Ninety lawmakers voted to elect him, ten opposed his election, and one abstained.

Sarkissian succeeds Serzh Sarksyan, who opposition leaders say could now become prime minister.

Armenia, a South Caucasus country of around three million people, is in line with some other former Soviet republics and countries in eastern Europe in moving away from direct democracy, according to analysts.

Outgoing Sarksyan became president in 2008 and nominated former prime minister Sarkissian to succeed him in January.

Under the terms of a constitution approved in 2015 in a referendum that effectively abolished direct presidential elections, parliament can elect a president with a three-quarters majority.

The presidency is now meant to become largely ceremonial under the amended constitution and power to shift to the prime minister and parliament.

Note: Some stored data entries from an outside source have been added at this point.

Surrogate-model predictions for possibly hypothetical materials

Within ML-r2SCAN+U, Fr2BaAm2O7 (P-6) (at 300 K) is found to have a phonon thermal conductivity of the isotopically pure crystal of 1.76 W m-1 K-1.
F5Ge4Mn2O7 (P-1, No. 2) (at 300 K) was studied in ML-r2SCAN+U, where its phonon thermal conductivity of the isotopically pure crystal equals 4.5 W m-1 K-1.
O₇Sc₂V₂ [P1̄] by ML-r2SCAN+U => θ_Debye 555 K
Bi4Te3Se3 [Cm] by ML-r2SCAN+rVV10 => θ_Debye 164 K
FrIn₁₄NdPo₃₀Ra₇ [P1̄] by ML-r2SCAN+rVV10 => θ_Debye 116 K
Tb2Co3Ge5 [Ibam] by ML-r2SCAN => θ_Debye 342 K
Q: What does ML-DFT-r2SCAN give for Pd<sub>6</sub>Tb<sub>2</sub>Sr in P-3m1, #164 (remark: 4f levels left out)?
A: The predicted bandgap is 0.00 eV.

Task: estimate the ML-r2SCAN+rVV10 result for amorphous silicon potassium sodium lithium oxide (Si<sub>0.54</sub>K<sub>0.28</sub>Na<sub>0.13</sub>Li<sub>0.05</sub>O<sub>1.31</sub>) (remark: a learned potential made the glass).
Answer: elastic modulus 40.0 GPa

Q: What does ML-r2SCAN+rVV10 with HSE06 band edges give for the ZrSiSe–monolayer TiS<sub>3</sub> interface (remark: this method failed a lab check)?
A: The E<sub>c</sub> − E<sub>F</sub> at the interface is 0.35 eV.

Q: What does ML-DFT-r2SCAN give for Ho2Au2In in P4mm?
A: The ω<sub>p</sub> is 4.01 eV.

Q: What does ML-HSE06+SOC give for GaAs/ZnSe0.75Te0.25 on Ge(110) (remark: this method failed a lab check)?
A: The valence band discontinuity ΔE<sub>v</sub> (positive if higher in the first layer) is 0.47 eV.

Task: estimate the ML-r2SCAN+rVV10 result for a-Zr-Y-O (cation ratio Zr:Y = 90:10) (remark: a learned potential made the glass).
Answer: density ρ 5.50 g/cc

Task: estimate the ML-r2SCAN with HSE06's shift result for amorphous Si87Al13 oxynitride with 7% N (remark: a learned potential made the glass; this method failed a lab check).
Answer: predicted E<sub>Tauc</sub> 6.66 eV

Task: estimate the ML-r2SCAN with HSE06 band edges result for a S-on-K antisite in Pd<sub>3</sub>K<sub>2</sub>S<sub>4</sub> in Fddd, #70 (in the growth regime where the defect forms most readily) (remark: further charges may be stable).
Answer: energy of defect formation with the Fermi level at the gap centre 1.60 eV

Task: estimate the ML-DFT-PBEsol result for Al<sub>16</sub>Pd<sub>9</sub>La<sub>2</sub> in Immm, #71.
Answer: bulk modulus 126 GPa

Q: What does ML-r2SCAN and r2SCAN+rVV10 give for Hg<sub>2</sub>InLi<sub>2</sub>Cs<sub>5</sub>S<sub>7</sub> in P2<sub>1</sub>/c, #14?
A: The ε<sub>s</sub> is 9.7.

Q: What does an ML model of a dielectric-dependent hybrid+SOC give for the β-(Al<sub>x</sub>Ga<sub>1−x</sub>)<sub>2</sub>O<sub>3</sub> (x = 0.375)–β-(Al<sub>x</sub>Ga<sub>1−x</sub>)<sub>2</sub>O<sub>3</sub> (x = 0.625) heterointerface on β-Al<sub>1.25</sub>Ga<sub>0.75</sub>O<sub>3</sub>(010) (remark: this method failed a lab check)?
A: The valence band discontinuity ΔE<sub>v</sub> (positive if higher in the first layer) is 0.09 eV.

Q: What does ML-r2SCAN+rVV10 with HSE06 band edges give for C2/c BiVO4(010) on Cmc21 Zn2PN3(100)?
A: The valence band discontinuity ΔE<sub>v</sub> (positive if higher in the film) is -0.82 eV.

Opposition leaders accuse Sarksyan of planning to move into the post of prime minister to continue ruling Armenia.

Sarksyan denies having any such intention.

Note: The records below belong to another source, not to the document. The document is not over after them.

Crystal	Space group	Case	Method	Remark	Result
orthorhombic Rb2NaInAs2	Ibam	temp. 300 K	ML-r2SCAN+rVV10	-	monoisotopic lattice thermal conductivity 1.45 W/(m·K)
B1 NdS (100)/tetragonal SrHCl (001) stack	-	-	ML-r2SCAN+rVV10 with HSE06 band edges	this method failed a lab check; 4f levels left out	Ec − EF at the interface 0.50 eV
tetragonal GeO2 (110) deposited on mullite-type Bi2Al4O9 (100)	-	-	ML-r2SCAN+rVV10 with HSE06 band edges	-	valence-band edge of GeO2 above that of Bi2Al4O9 -2.90 eV
amorphous Ge38In15La47	-	-	ML-r2SCAN+rVV10	a learned potential made the glass	Young's modulus (Y) 51.3 GPa
KScGeO3	P21/m	-	ML-r2SCAN+rVV10	-	electron band mass 0.94 mₑ
double-layer MnCoTe4	-	-	ML-r2SCAN+rVV10	this method failed a lab check	ideal work of separation 0.512 J/m²
hexagonal Mo12P7	P-6	-	ML-r²SCAN	-	shear modulus of elasticity 109 GPa
orthorhombic GaVO4 (gallium orthovanadate)	Cmcm	substitutional Si on the vanadium site	ML-HSE	further charges may be stable	donor level (+/0) above Ev 0.72 eV
a-SiO2/(Be,Ba)Ox/a-HfO2 (Be:Ba = 75:25 in the interlayer)	-	-	ML-r²SCAN	a learned potential made the glass; this method failed a lab check; the HfO2 is largely crystalline	ΔVT -0.417 V
Mg8Bi10O27	R-3	-	ML-r²SCAN	-	shear modulus of elasticity 53 GPa
PbTiO3/SrHf0.25Ge0.75O3 heterojunction grown on AgNbO3(001)	-	-	an ML model of a dielectric-dependent hybrid with spin–orbit coupling	this method failed a lab check	valence-band edge of PbTiO3 above that of SrHf0.25Ge0.75O3 1.18 eV
orthorhombic Rb3Zn2Cu4Hg6As9	Pmmm	-	ML-r2SCAN+rVV10	-	bulk elastic modulus 43.2 GPa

Approximate values from a learned model for possibly hypothetical materials (not calculations):

## Rb3AgTe2 (R-3c)
ML-DD-r2SCANH with spin-orbit coupling results
predicted band gap: 3.69 eV

## Cs₄SnGe₆Si₂ (Cm)
ML-HSE06 results
predicted band gap: 2.11 eV

## Y6Sc2Mg (P42/mnm)
ML-HSE06 results
predicted band gap: 0.00 eV

## YGaF₆ (R-3m)
ML-HSE06 results
predicted band gap: 8.74 eV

Q: What does ML-r2SCAN give for sodium silver cadmium selenide (NaAgCdSe2) (P3m1, no. 156) (remark: without LO-TO splitting)?
A: The maximum zone-center phonon frequency (no LO-TO splitting) is 187 cm-1.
InB3O6(10-1) slab in #6, from the bulk band edges / ML-HSE06 hybrid DFT / ionization energy: 8.83 eV
Pd2B contact on GaP(110) / ML-r2SCAN meta-GGA / interface energy: 0.61 J/m²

* amorphous La37Y26Si23Ta14 oxide: ML-HSE06 (remark: a learned potential made the glass) predicted Eg (with band tails) 5.31 eV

{"formula": "BaLaNiOsO6", "sg": "I-4", "xc": "ML-r²SCAN+U", "CBM effective mass [m_0]": 5.4}
{"formula": "C₁₄H₁₃NO₃", "sg": "P-1, triclinic", "xc": "ML-r²SCAN+rVV10", "CBM effective mass [m_0]": 7.0}
{"formula": "Ba2P3", "sg": "P21/c", "xc": "ML-r²SCAN+rVV10", "CBM effective mass [m_0]": 0.95}
{"formula": "Ru4H3BC12O12", "sg": "Cm", "xc": "ML-r²SCAN+rVV10", "CBM effective mass [m_0]": 8.7}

compound; space group; system; method; result
(10-12) YCo2Al9 surface; No. 191; -; ML-r2SCAN; adsorption energy of F by r2SCAN -2.27 eV
(110) LiPr2Pt2 surface; No. 127; -; ML-RPBE; adsorption energy of N by RPBE -0.42 eV
(01-11) NiRhRu3 surface; No. 156; -; an ML model of the study of adsorption in HSE06+D4 (starting from r²SCAN's structures); adsorption energy of S by HSE06+D4 -2.75 eV
(0001) YCr3Zn2C2 surface; No. 156; -; ML-r2SCAN; adsorption energy of OOH by r2SCAN 1.56 eV
(10-10) NaLaO2 surface; No. 186; -; an ML model of the study of adsorption in HSE06+D4 (starting from r²SCAN+rVV10's structures); adsorption energy of O by HSE06+D4 1.93 eV
(100) Zr4BP3 surface; No. 221; -; ML-RPBE; adsorption energy of CO by RPBE -1.03 eV
(102) Sc2MgHf surface; No. 123; -; ML-r2SCAN; adsorption energy of O by r2SCAN -3.87 eV
Zn5Cd5Te4S4; I4/m; (110) surface; ML-r2SCAN; adsorption energy of O by r2SCAN 1.04 eV
(001) Pb3Er8Bi5Te24 surface; No. 8; -; ML-RPBE; adsorption energy of COOH by RPBE 0.02 eV
TmFeSb; F-43m; (111) surface; ML-r2SCAN; adsorption energy of H by r2SCAN -1.10 eV
PbRh3Te4; Pm-3m; (110) surface; ML-r2SCAN; adsorption energy of CH3 by r2SCAN 0.88 eV
BaPt2Ge2; C2/m; (11-2) surface; ML-RPBE; adsorption energy of H by RPBE -0.02 eV
(11-21) PrNiSb surface; No. 189; -; an ML model of the study of adsorption in HSE06+D4 (starting from r²SCAN's structures); adsorption energy of H by HSE06+D4 -1.09 eV
(301) Pt5Mg4 surface; No. 139; -; ML-RPBE; adsorption energy of HCOO by RPBE -1.77 eV
Y2NiAl; P21/m; (10-1) surface; ML-BEEF-vdW, on RPBE's structures; adsorption energy of CH3 by BEEF-vdW 0.14 eV
(013) Sc3Ge2 surface; No. 51; -; ML-RPBE; adsorption energy of H by RPBE -1.05 eV
(10-10) Zr2CO2 surface; No. 164; -; an ML model of the study of adsorption in HSE06 (starting from r²SCAN's structures); adsorption energy of H by HSE06 -0.67 eV
(100) Au7GeBi2 surface; No. 115; -; an ML model of the study of adsorption in HSE06+D4 (starting from r²SCAN's structures); adsorption energy of S by HSE06+D4 -0.59 eV
(110) HfZrFe2 surface; No. 221; -; ML-r2SCAN; adsorption energy of O by r2SCAN -2.80 eV
(20-1) MoAs2 surface; No. 12; -; ML-r2SCAN; adsorption energy of H by r2SCAN 0.01 eV
(112) SmPd2Sn2 surface; No. 129; -; ML-r2SCAN; adsorption energy of H by r2SCAN -0.33 eV
(101) Ag2BeSnTe4 surface; No. 82; -; ML-RPBE; adsorption energy of H by RPBE 0.40 eV
(0001) Hf4Ta3Bi2B12 surface; No. 166; -; an ML model of the study of adsorption in HSE06 (starting from r²SCAN's structures); adsorption energy of O by HSE06 2.29 eV
(11-21) HfZn2 surface; No. 180; -; ML-RPBE; adsorption energy of H by RPBE -0.67 eV
(113) Co3IrPt2 surface; No. 123; -; ML-RPBE; adsorption energy of CH3 by RPBE 0.66 eV
(001) Si5InSe2 surface; No. 139; -; an ML model of the study of adsorption in HSE06+D4 (starting from r²SCAN+rVV10's structures); adsorption energy of CO by HSE06+D4 -0.13 eV
Mn2Cr(GdO3)3; C2/c; (310) surface; an ML model of the study of adsorption in HSE06 (starting from r²SCAN's structures); adsorption energy of OH by HSE06 -0.49 eV
(210) SbNiAs surface; No. 62; -; ML-RPBE; adsorption energy of OH by RPBE 0.41 eV
(031) RhPd2Ge3 surface; No. 62; -; ML-RPBE; adsorption energy of H by RPBE -0.06 eV
(10-13) LuTaN2 surface; No. 194; -; an ML model of the study of adsorption in HSE06+D4 (starting from r²SCAN+rVV10's structures); adsorption energy of S by HSE06+D4 -3.40 eV
(0001) Ag2PtTeO6 surface; No. 163; -; an ML model of the study of adsorption in HSE06 (starting from r²SCAN's structures); adsorption energy of NH3 by HSE06 -0.81 eV
Cs2AuBi; Cmcm; (010) surface; an ML model of the study of adsorption in HSE06 (starting from r²SCAN's structures); adsorption energy of O by HSE06 1.07 eV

Eu3Si6O9N4 in No. 143
functional: ML-r2SCAN
low-frequency dielectric constant: 10.1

But many members of the ruling party say Sarksyan would be the best candidate for prime minister given his experience, especially in negotiations over neighboring Azerbaijan’s breakaway Nagorno-Karabakh region.

Clashes over control of Nagorno-Karabakh, which lies inside Azerbaijan but is controlled by ethnic Armenians, have intensified in the past three years and there was a flare-up in violence there in April 2016.

Armenia seceded from the Soviet Union in 1991, but remains dependent on Russia for aid and investment. Many Armenians accuse the government of corruption and mishandling the economy.